THE PROBLEM ::
Of the lines in the data below, count the ones holding the string "spin", and answer with that number only.

Stored items ::
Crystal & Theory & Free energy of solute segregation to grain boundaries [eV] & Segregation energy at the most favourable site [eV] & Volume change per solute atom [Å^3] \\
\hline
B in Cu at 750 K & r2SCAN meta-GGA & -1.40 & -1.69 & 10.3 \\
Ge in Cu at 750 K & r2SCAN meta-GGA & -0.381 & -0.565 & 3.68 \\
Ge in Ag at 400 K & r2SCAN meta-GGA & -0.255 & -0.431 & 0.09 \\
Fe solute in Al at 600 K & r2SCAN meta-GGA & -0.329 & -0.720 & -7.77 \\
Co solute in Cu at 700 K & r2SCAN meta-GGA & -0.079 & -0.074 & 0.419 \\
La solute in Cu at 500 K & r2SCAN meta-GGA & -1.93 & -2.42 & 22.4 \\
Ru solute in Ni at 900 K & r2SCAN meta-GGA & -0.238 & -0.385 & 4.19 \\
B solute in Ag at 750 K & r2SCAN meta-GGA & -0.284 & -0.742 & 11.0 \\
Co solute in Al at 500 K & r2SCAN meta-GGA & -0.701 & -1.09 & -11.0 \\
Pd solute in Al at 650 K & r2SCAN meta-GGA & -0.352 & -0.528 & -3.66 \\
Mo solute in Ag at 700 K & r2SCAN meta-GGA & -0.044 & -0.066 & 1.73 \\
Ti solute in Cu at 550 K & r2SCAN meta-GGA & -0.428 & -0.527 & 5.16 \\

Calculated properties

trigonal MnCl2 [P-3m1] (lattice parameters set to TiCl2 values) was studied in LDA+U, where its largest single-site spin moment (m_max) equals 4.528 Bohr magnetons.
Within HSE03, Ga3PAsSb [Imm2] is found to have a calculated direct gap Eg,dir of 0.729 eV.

--

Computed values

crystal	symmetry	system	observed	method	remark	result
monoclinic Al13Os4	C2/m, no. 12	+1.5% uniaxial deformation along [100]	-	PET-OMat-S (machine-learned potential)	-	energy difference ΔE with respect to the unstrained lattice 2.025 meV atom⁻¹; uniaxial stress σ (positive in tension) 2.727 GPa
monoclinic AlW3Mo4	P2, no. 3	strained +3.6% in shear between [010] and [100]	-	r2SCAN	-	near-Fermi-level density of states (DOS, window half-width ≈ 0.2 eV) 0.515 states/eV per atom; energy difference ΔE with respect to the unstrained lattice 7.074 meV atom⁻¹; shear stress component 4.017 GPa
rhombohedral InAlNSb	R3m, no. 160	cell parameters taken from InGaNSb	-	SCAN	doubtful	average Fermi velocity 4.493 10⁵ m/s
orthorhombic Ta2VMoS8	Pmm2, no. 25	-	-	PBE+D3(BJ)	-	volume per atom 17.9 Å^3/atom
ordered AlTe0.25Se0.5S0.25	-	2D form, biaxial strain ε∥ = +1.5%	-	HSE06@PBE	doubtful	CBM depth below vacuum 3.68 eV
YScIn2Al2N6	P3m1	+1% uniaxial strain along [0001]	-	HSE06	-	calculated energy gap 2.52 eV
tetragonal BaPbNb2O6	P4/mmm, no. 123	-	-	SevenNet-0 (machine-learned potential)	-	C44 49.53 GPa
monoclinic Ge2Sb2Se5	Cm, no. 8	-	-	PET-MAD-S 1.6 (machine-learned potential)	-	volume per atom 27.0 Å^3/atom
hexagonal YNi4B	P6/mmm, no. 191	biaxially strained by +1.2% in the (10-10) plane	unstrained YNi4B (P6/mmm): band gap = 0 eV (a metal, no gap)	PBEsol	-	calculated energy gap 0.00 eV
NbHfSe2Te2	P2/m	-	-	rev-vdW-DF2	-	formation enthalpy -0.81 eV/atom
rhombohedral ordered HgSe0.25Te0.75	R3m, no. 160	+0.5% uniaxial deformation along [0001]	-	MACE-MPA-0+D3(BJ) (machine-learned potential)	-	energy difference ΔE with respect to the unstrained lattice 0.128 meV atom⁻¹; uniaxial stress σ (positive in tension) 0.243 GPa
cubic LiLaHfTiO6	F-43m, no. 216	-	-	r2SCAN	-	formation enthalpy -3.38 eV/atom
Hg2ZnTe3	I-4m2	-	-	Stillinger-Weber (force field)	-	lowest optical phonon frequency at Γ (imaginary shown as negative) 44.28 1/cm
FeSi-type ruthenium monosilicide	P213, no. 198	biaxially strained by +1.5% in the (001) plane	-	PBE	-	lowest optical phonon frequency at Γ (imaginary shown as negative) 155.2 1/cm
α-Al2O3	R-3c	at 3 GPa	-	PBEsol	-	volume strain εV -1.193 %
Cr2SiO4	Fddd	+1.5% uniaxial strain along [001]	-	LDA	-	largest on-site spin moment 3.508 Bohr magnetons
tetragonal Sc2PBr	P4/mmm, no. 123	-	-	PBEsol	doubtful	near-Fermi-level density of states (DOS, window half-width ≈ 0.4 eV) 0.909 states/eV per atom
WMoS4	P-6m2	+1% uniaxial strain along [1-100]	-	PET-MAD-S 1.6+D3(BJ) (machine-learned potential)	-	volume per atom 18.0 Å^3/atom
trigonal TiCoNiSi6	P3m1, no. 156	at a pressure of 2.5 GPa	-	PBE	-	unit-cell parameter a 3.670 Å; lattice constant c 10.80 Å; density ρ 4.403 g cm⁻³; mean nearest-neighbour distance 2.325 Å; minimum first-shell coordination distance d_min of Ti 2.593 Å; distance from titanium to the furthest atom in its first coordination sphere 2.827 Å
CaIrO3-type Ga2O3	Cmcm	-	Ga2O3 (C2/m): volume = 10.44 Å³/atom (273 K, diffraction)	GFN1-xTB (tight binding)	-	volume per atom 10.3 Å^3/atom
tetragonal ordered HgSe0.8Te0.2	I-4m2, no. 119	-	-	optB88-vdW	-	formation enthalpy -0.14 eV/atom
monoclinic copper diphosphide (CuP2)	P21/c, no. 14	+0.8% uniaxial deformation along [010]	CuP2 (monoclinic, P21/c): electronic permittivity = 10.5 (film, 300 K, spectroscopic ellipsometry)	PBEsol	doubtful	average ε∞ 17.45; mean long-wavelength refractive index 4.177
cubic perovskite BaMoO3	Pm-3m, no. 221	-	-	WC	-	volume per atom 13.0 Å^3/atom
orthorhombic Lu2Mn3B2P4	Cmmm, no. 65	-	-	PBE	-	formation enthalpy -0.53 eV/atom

EXERCISE RESULT ::
2